Work task —
Whenever a line carries the word "neutral", pull it out of the entries.

Dataset entries:

At the r²SCAN level, Dy1 Na1 O8 Pd6 (Pm-3) shows a formation energy from the elements of -1.3 eV per atom.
compound & case & functional & remark & result \\
\hline
one added water molecule (whole or as two hydroxyls) in amorphous InGaZnO4 & at a site beside a void where it rests at charge 0 as two hydroxyls, with O bonded to Zn at 2.09 Å, In at 2.16 Å, In at 2.56 Å, and O bonded to In at 2.16 Å, In at 2.18 Å, Fermi level at the conduction band minimum, against water vapour & HISS & a learned potential made the glass; not checked against measurements, and a related check on crystals missed; without dispersion; one site in one model & formation energy in charge state 0 -0.64 eV \\
α-cristobalite SiO2(101) with 4.9 single silanols per nm² & band of the O-H stretch of OH bonded to Hf and Si (one mode per cell) at the reacting site after the step O-HfCl3* + H2O → O-HfCl2(OH)* + HCl (earlier: HfCl4 binds at O-H and loses Cl as HCl), 1.6 nm² cell & rev-vdW-DF2 & such values missed their lab check in r2SCAN+rVV10; the product may have lower forms & harmonic vibrational frequency 3584 cm⁻¹ \\
CHCH2CCCH adsorbed on Rh(211) & - & rev-vdW-DF2 & this method missed its lab check & formation energy referenced to gas-phase CH$_{4}$ and H$_{2}$ 4.72 eV \\
ferroelectric orthorhombic HfO$_{2}$ & O-site N (N$_\text{O}$), on the 4a site with 3 Hf + 1 O neighbours at a mean 2.21 Å & r2SCAN with HSE06 band edges & such peaks were too low in GaN; this method missed its lab check on levels & luminescence band maximum for radiative capture of an electron by the defect with charge 0 2.69 eV \\
amorphous sp² network of BN & reaction B-N + HF → B-F + H-N of one molecule with one B-N bond, at one 1.42 Å bond picked as typical, with the attacked B bonded to 3 N, and the leaving N to 3 B at angles of 102° and 115° to the bond & PBE0-D3(BJ) on r2SCAN+rVV10 geometries & the same calculation in r2SCAN+rVV10 missed its lab check on reaction energies; the glass is a bond-switching model; the molecule splits at another bond first; the attacked bond doesn't fully break & reaction energy ΔE referenced to the isolated molecule and the bare glass, negative if favorable -0.77 eV \\
Σ39 (752)[-111] symmetric tilt grain boundary in fcc Ir & - & LAK + Landauer transport & the same calculation in r2SCAN missed its lab check & areal resistance 0.671 fΩ m²; ⟨R⟩, average electron reflection probability 57.0 %; area-normalized Landauer conductance 0.8503 ×10¹⁵ S/m² \\
O$_{2}$ interstitial in amorphous In-Zn oxide with a cation ratio of In:Zn = 1:1 & - & r²SCAN & a learned potential made the glass; not checked against measurements, and a related check on crystals missed; the sites that gave a value needn't be typical & standard deviation over sites beside voids of the effective correlation energy U 0.26 eV \\
indium vacancy with incorporated hydrogen near the interface between amorphous HfO$_{2}$ and the amorphous In$_{3}$GaZn$_{2}$O$_{8}$ beneath it & 3.2 Å into the amorphous In3GaZn2O8 from interface 1 & TASK & one site in one model; a metastable level in HSE06; the glass itself may hold the carrier; the same calculation in HSE06 missed its lab check & defect level (0/-1) above E$_{V}$ of a-In$_{3}$GaZn$_{2}$O$_{8}$ 0.52 eV; defect level (-1/-2) above E$_{V}$ of a-In$_{3}$GaZn$_{2}$O$_{8}$ 0.17 eV \\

Calculated properties

PBEsol run on RbW2O6 (Fm-3m), +3% biaxial strain in the (001) plane finished: mean atomic volume = 13.7 Å³/atom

LDA on r2SCAN+rVV10 geometries gives a vacuum-separated ZrO2 (001) slab containing 4 cation planes and constructed from the non-centrosymmetric orthorhombic structure (space group Pca2_1) (P_s along c, 1 × (OH⁻ on the + face, H⁺ on the − face) adsorbed per cell of area 27 Å²) (remark: not checked against measurements) a surface energy σ (mean of both faces, relative to the crystal and free H2O at 0 K) of 1.2 J/m2, an energy with respect to the bulk monoclinic (P21/c) phase and isolated H2O at 0 K of 557.7 meV per cation and a bulk energy of the parent phase with respect to monoclinic P21/c bulk of 40.1 meV per cation.
r2SCAN on r2SCAN+rVV10 geometries predicts that a free-standing (110) slab of monoclinic (P21/c) Hf0.5Zr0.5O2 with 8 cation layers (Hf and Zr on alternating planes, each surface covered with 4 H2O per 38 Å² cell) (remark: the same calculation in r2SCAN+rVV10 missed its lab check) has a surface energy σ (mean of both faces, relative to the crystal and free H2O at 0 K) of -0.6 J/m2 and a ΔE per adsorbed H2O with respect to the clean film (negative when adsorption is favored) of -1.317 eV.
r2SCAN on r2SCAN+rVV10 geometries predicts that a free-standing (101) film of 8 cation layers cut from polar orthorhombic (Pca21) HfO2 (polar axis c, at +1.5% biaxial strain, with 1 × (OH⁻ added on the positive face and H⁺ added on the negative face) per 37 Å² cell) (remark: not checked against measurements) has a surface energy σ (mean of both faces, relative to the equally strained crystal and free H2O at 0 K) of 1.4 J/m2, an energy relative to the bulk monoclinic (P21/c) phase without strain and free H2O at 0 K of 471.2 meV per cation, an energy of the corresponding bulk at the same strain with respect to unstrained monoclinic (P21/c) bulk of 74.1 meV per cation and a H2O adsorption energy per pair of charges placed on the faces, relative to the clean slab (negative if exothermic) of -3.072 eV.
{"compound": "near-interfacial C_i defect in the SiO2-on-4H-SiC(1-100) structure", "system": "1.1 Å into the amorphous SiO2 from interface 1, bonded to 1 C + 1 O at charge +2, bonded to 1 O + 2 Si at charge -2", "method": "HSE", "remark": "one site in one model", "net spin moment (charge state -1) [μB]": 1, "length of the C atom's shortest bond, to O (charge state -1) [Å]": 1.341, "intrinsic atomic orbital (IAO) charge of the C atom (charge state -1) [e]": 0.00, "largest Hirshfeld spin of one atom, on C (charge state -1) [μB]": 0.55}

DFT-LDA gives a carbon dopant on a nitrogen site (C(N)) (site 2 of 4) in GeSi₂N₄ (space group P2₁/m) (1 in every 16 substituted) a ΔE_sub of 4.28 eV.

PBE+D3(BJ) gives neutral tungsten on the tantalum site (W(Ta)) in WTaS₂Se₂ (space group P6̄m2) (24-atom cell, μ_i = μ_i(pure element)) a formation energy E_f of 0.56 eV.

SevenNet-l3i5 (machine-learned potential) predicts that AgPb (space group Pm3̄m) has a ΔE_mix vs. Im3̄m Pb and Im3̄m Ag of 67.46 meV atom⁻¹.

DFT (PBE) predicts that a neutral vacancy on the tellurium sublattice (V(Te)) in Cd₄S₂SeTe (space group R3m) (32-atom cell, μ_i = μ_i(pure element)) (remark: doubtful: it includes the strain energy of another functional's geometry) has a formation energy E_f of 1.06 eV.

RPBE gives L12 Ni₃In a net spin moment of 0.18 μ_B/atom.

rev-vdW-DF2 gives a sheet of indium(I) iodide (space group Cmcm) (number of layers: 1) a cleaving energy of 0.35 J m-2.

DFT (PBEsol) predicts that CaFe₂PAs(100) surface (space group I4mm) (5.8 Å thick film) (remark: doubtful) has an average distance from each atom to its closest neighbor of 2.336 Å, a film thickness measured between the outermost atomic centers of 4.098 Å and a shortest nearest-neighbor distance of 2.093 Å.

PBEsol+D3(BJ) gives rutile germanium oxide (space group P4₂/mnm) (remark: doubtful: it includes the strain energy of another functional's geometry) an E_form of -1.68 eV per atom. Measurements on it find a formation enthalpy of -580 kJ/mol (α, tetragonal).

DFT-LDA gives a tin dopant on a gallium site (Sn(Ga)) in GaAl₂N₃ (space group P3m1) (1 in every 4 substituted) a calculated largest eigenvalue gap in the neighborhood of the Fermi level of 2.465 eV and a calculated E_LUMO − E_HOMO of 0.000 eV. When GaAl2N3 (alloy, P63mc) is measured, the band gap is 4.87 eV (film, optical transmittance and reflectance).

PET-OMat-S (machine-learned potential) predicts that Mn₃InC (space group Pm3̄m) has an isotropic aggregate V_P of 4.856 km/s, a transverse acoustic velocity v_T in polycrystalline form of 2.701 km/s and a Θ_D (elastic) of 390.9 K.

PET-MAD-S 1.6 (machine-learned potential) gives the (001) surface of epsilon-Ti2N (space group P42/mnm) (7.5 Å film) a surface energy per unit area of 2.94 J m-2.

rev-vdW-DF2 predicts that a sheet of iron(II) chloride (space group R3̄m) (3 layers thick) has a vacuum work function of 5.69 eV.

Answer to the exercise —
PBE+D3(BJ) gives neutral tungsten on the tantalum site (W(Ta)) in WTaS₂Se₂ (space group P6̄m2) (24-atom cell, μ_i = μ_i(pure element)) a formation energy E_f of 0.56 eV.
DFT (PBE) predicts that a neutral vacancy on the tellurium sublattice (V(Te)) in Cd₄S₂SeTe (space group R3m) (32-atom cell, μ_i = μ_i(pure element)) (remark: doubtful: it includes the strain energy of another functional's geometry) has a formation energy E_f of 1.06 eV.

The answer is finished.